**Instructions to follow**: Write out every line of the data below exactly as given.
++++ Dataset content
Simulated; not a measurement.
{"formula": "AgIn2AsS2", "space_group": "I-4m2", "property": "self-trapping of a carrier as a small polaron", "of": {"carrier": "hole"}, "method": {"name": "r²SCAN+rVV10 supercell at one k-point, searched from several distortions in PBEsol, with the carrier's self-interaction avoided by taking its energy from an orbital of the distorted, neutral cell and its forces from a run with a twentieth of it", "program": "VASP 6.6.1, with our DFT code for the permittivities", "known_error": "In 34 cases in oxides and halides, of which only three were free holes, it agreed with measurement on whether a carrier traps itself."}, "notes": ["A starting distortion around a single atom was calculated for S, Ag and As, and for no other element.", "The remaining notes are on the crystal's structure and ground state.", "r²SCAN+rVV10 puts Cu's and Ag's filled d levels too high, so such a compound's gap is typically 0.6 to 1.1 eV too narrow, and can close."], "structure": {"cell": {"a": 4.153, "c": 17.762}, "sites": [["Ag", "2a", 0, 0, 0], ["In", "4e", 0, 0, 0.3378], ["As", "2c", 0, 0.5, 0.25], ["S", "4f", 0, 0.5, 0.5826]], "relaxed_in": "r²SCAN+rVV10", "starting_structure": "a calculated one, made by putting other elements into a structure from the Materials Project or the Crystallography Open Database and relaxing it with the learned potential PET-OMat"}, "values": {"trapping_energy_eV": 0.0}, "ground_state": {"method": "r²SCAN+rVV10", "program": "our DFT code", "energy_above_hull_meV_per_atom": 54, "magnetic_order": "none"}, "notes_on_the_results": {"notes": ["The supercell has 54 atoms, and its images lie 12.5 Å apart. In that cell, at one mean-value k-point, away from Γ, VASP relaxed five starting distortions with PBEsol, in which none bound the hole, and then the likeliest of them with r²SCAN+rVV10. In r²SCAN+rVV10, at that k-point, the undistorted cell's highest filled orbital is 44% on S, 36% on Ag, 15% on As and 5% on In, counting only what lies within spheres about the atoms.", "No self-trapped hole was found. From the likeliest starting structure it spread too far to count as localised in both functionals, even when the forces that it exerts on the atoms were artificially increased. So the trapping energy is given as 0. A large polaron, wider than the cell, isn't ruled out."]}, "run_times": {"this_property": ["Our DFT code, r²SCAN single point, 2 runs (6 atoms): 6 s (64 k-points) and 10 s (243 k-points) on 4 vCPUs (Intel Xeon).", "Our DFT code, r²SCAN single point with band energies, 3 runs (6 atoms, 144 k-points): from 9 s (bands at 3 k-points) to 32 s (bands at 87 k-points) on 4 vCPUs, summing to 57 s.", "Our DFT code, r²SCAN DFPT permittivity and Born charges with their ground state (6 atoms, 64 k-points): 3.4 min on 4 vCPUs (AMD EPYC).", "Our DFT code, r²SCAN DFPT Γ-point phonons with their ground state (6 atoms, 64 k-points): 12 min on 4 vCPUs (AMD EPYC)."]}}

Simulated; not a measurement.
{"formula": "Eu3GdAl8", "space_group": "R3m", "property": "Bader charges", "method": {"name": "r²SCAN, with Bader's analysis of the density", "program": "our DFT code", "known_error": "In our tests on over 100 crystals, our DFT code's and VASP's mean charges of an element differed by 0.01 e in the median, and by about 0.3 e at most, in perchlorates, where our DFT code's match a calculation with all the electrons."}, "notes": ["A Bader charge is not an oxidation state: in a salt it's usually smaller, and in an alloy it also counts how the atoms share the space.", "Our own script averages the atoms' charges, and gives any maximum of the density on a bond between two like atoms of a non-metal or metalloid to those atoms.", "Electrons between the atoms, as in an electride, count as an atom's unless the density has a maximum there.", "The remaining notes are on the crystal's structure and ground state.", "r²SCAN puts Eu's filled 4f levels too high, which narrows the gap of a compound of divalent Eu or closes it, and its volume can be 5% too small.", "r²SCAN can choose the wrong magnetic order in a metal."], "values": {"mean_charges_e": {"Eu": 1.05, "Gd": 1.21, "Al": -0.54}, "mean_basin_volumes_Å3": {"Eu": 20.4, "Gd": 20.0, "Al": 21.8}}, "structure": {"cell": {"a": 5.662, "c": 27.63}, "sites": [["Eu", "3a", 0, 0, 0], ["Eu", "3a", 0, 0, 0.124], ["Eu", "3a", 0, 0, 0.4982], ["Gd", "3a", 0, 0, 0.6237], ["Al", "3a", 0, 0, 0.3116], ["Al", "3a", 0, 0, 0.8112], ["Al", "9b", 0.1661, 0.8339, 0.896], ["Al", "9b", 0.1674, 0.8326, 0.3936]], "relaxed_in": "r²SCAN", "starting_structure": "a guess, made by putting other elements into another crystal's structure, and relaxing or resizing it with learned potentials"}, "ground_state": {"method": "r²SCAN", "program": "our DFT code", "energy_above_hull_meV_per_atom": 6, "magnetic_order": "antiferromagnetic"}, "run_times": {"this_property": ["Our DFT code, r²SCAN single point with Bader charges (24 atoms, 196 k-points, spin-polarised): 2.4 min on 16 vCPUs (Intel Xeon)."]}}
++++++++
**Answer**:
Simulated; not a measurement.
{"formula": "AgIn2AsS2", "space_group": "I-4m2", "property": "self-trapping of a carrier as a small polaron", "of": {"carrier": "hole"}, "method": {"name": "r²SCAN+rVV10 supercell at one k-point, searched from several distortions in PBEsol, with the carrier's self-interaction avoided by taking its energy from an orbital of the distorted, neutral cell and its forces from a run with a twentieth of it", "program": "VASP 6.6.1, with our DFT code for the permittivities", "known_error": "In 34 cases in oxides and halides, of which only three were free holes, it agreed with measurement on whether a carrier traps itself."}, "notes": ["A starting distortion around a single atom was calculated for S, Ag and As, and for no other element.", "The remaining notes are on the crystal's structure and ground state.", "r²SCAN+rVV10 puts Cu's and Ag's filled d levels too high, so such a compound's gap is typically 0.6 to 1.1 eV too narrow, and can close."], "structure": {"cell": {"a": 4.153, "c": 17.762}, "sites": [["Ag", "2a", 0, 0, 0], ["In", "4e", 0, 0, 0.3378], ["As", "2c", 0, 0.5, 0.25], ["S", "4f", 0, 0.5, 0.5826]], "relaxed_in": "r²SCAN+rVV10", "starting_structure": "a calculated one, made by putting other elements into a structure from the Materials Project or the Crystallography Open Database and relaxing it with the learned potential PET-OMat"}, "values": {"trapping_energy_eV": 0.0}, "ground_state": {"method": "r²SCAN+rVV10", "program": "our DFT code", "energy_above_hull_meV_per_atom": 54, "magnetic_order": "none"}, "notes_on_the_results": {"notes": ["The supercell has 54 atoms, and its images lie 12.5 Å apart. In that cell, at one mean-value k-point, away from Γ, VASP relaxed five starting distortions with PBEsol, in which none bound the hole, and then the likeliest of them with r²SCAN+rVV10. In r²SCAN+rVV10, at that k-point, the undistorted cell's highest filled orbital is 44% on S, 36% on Ag, 15% on As and 5% on In, counting only what lies within spheres about the atoms.", "No self-trapped hole was found. From the likeliest starting structure it spread too far to count as localised in both functionals, even when the forces that it exerts on the atoms were artificially increased. So the trapping energy is given as 0. A large polaron, wider than the cell, isn't ruled out."]}, "run_times": {"this_property": ["Our DFT code, r²SCAN single point, 2 runs (6 atoms): 6 s (64 k-points) and 10 s (243 k-points) on 4 vCPUs (Intel Xeon).", "Our DFT code, r²SCAN single point with band energies, 3 runs (6 atoms, 144 k-points): from 9 s (bands at 3 k-points) to 32 s (bands at 87 k-points) on 4 vCPUs, summing to 57 s.", "Our DFT code, r²SCAN DFPT permittivity and Born charges with their ground state (6 atoms, 64 k-points): 3.4 min on 4 vCPUs (AMD EPYC).", "Our DFT code, r²SCAN DFPT Γ-point phonons with their ground state (6 atoms, 64 k-points): 12 min on 4 vCPUs (AMD EPYC)."]}}

Simulated; not a measurement.
{"formula": "Eu3GdAl8", "space_group": "R3m", "property": "Bader charges", "method": {"name": "r²SCAN, with Bader's analysis of the density", "program": "our DFT code", "known_error": "In our tests on over 100 crystals, our DFT code's and VASP's mean charges of an element differed by 0.01 e in the median, and by about 0.3 e at most, in perchlorates, where our DFT code's match a calculation with all the electrons."}, "notes": ["A Bader charge is not an oxidation state: in a salt it's usually smaller, and in an alloy it also counts how the atoms share the space.", "Our own script averages the atoms' charges, and gives any maximum of the density on a bond between two like atoms of a non-metal or metalloid to those atoms.", "Electrons between the atoms, as in an electride, count as an atom's unless the density has a maximum there.", "The remaining notes are on the crystal's structure and ground state.", "r²SCAN puts Eu's filled 4f levels too high, which narrows the gap of a compound of divalent Eu or closes it, and its volume can be 5% too small.", "r²SCAN can choose the wrong magnetic order in a metal."], "values": {"mean_charges_e": {"Eu": 1.05, "Gd": 1.21, "Al": -0.54}, "mean_basin_volumes_Å3": {"Eu": 20.4, "Gd": 20.0, "Al": 21.8}}, "structure": {"cell": {"a": 5.662, "c": 27.63}, "sites": [["Eu", "3a", 0, 0, 0], ["Eu", "3a", 0, 0, 0.124], ["Eu", "3a", 0, 0, 0.4982], ["Gd", "3a", 0, 0, 0.6237], ["Al", "3a", 0, 0, 0.3116], ["Al", "3a", 0, 0, 0.8112], ["Al", "9b", 0.1661, 0.8339, 0.896], ["Al", "9b", 0.1674, 0.8326, 0.3936]], "relaxed_in": "r²SCAN", "starting_structure": "a guess, made by putting other elements into another crystal's structure, and relaxing or resizing it with learned potentials"}, "ground_state": {"method": "r²SCAN", "program": "our DFT code", "energy_above_hull_meV_per_atom": 6, "magnetic_order": "antiferromagnetic"}, "run_times": {"this_property": ["Our DFT code, r²SCAN single point with Bader charges (24 atoms, 196 k-points, spin-polarised): 2.4 min on 16 vCPUs (Intel Xeon)."]}}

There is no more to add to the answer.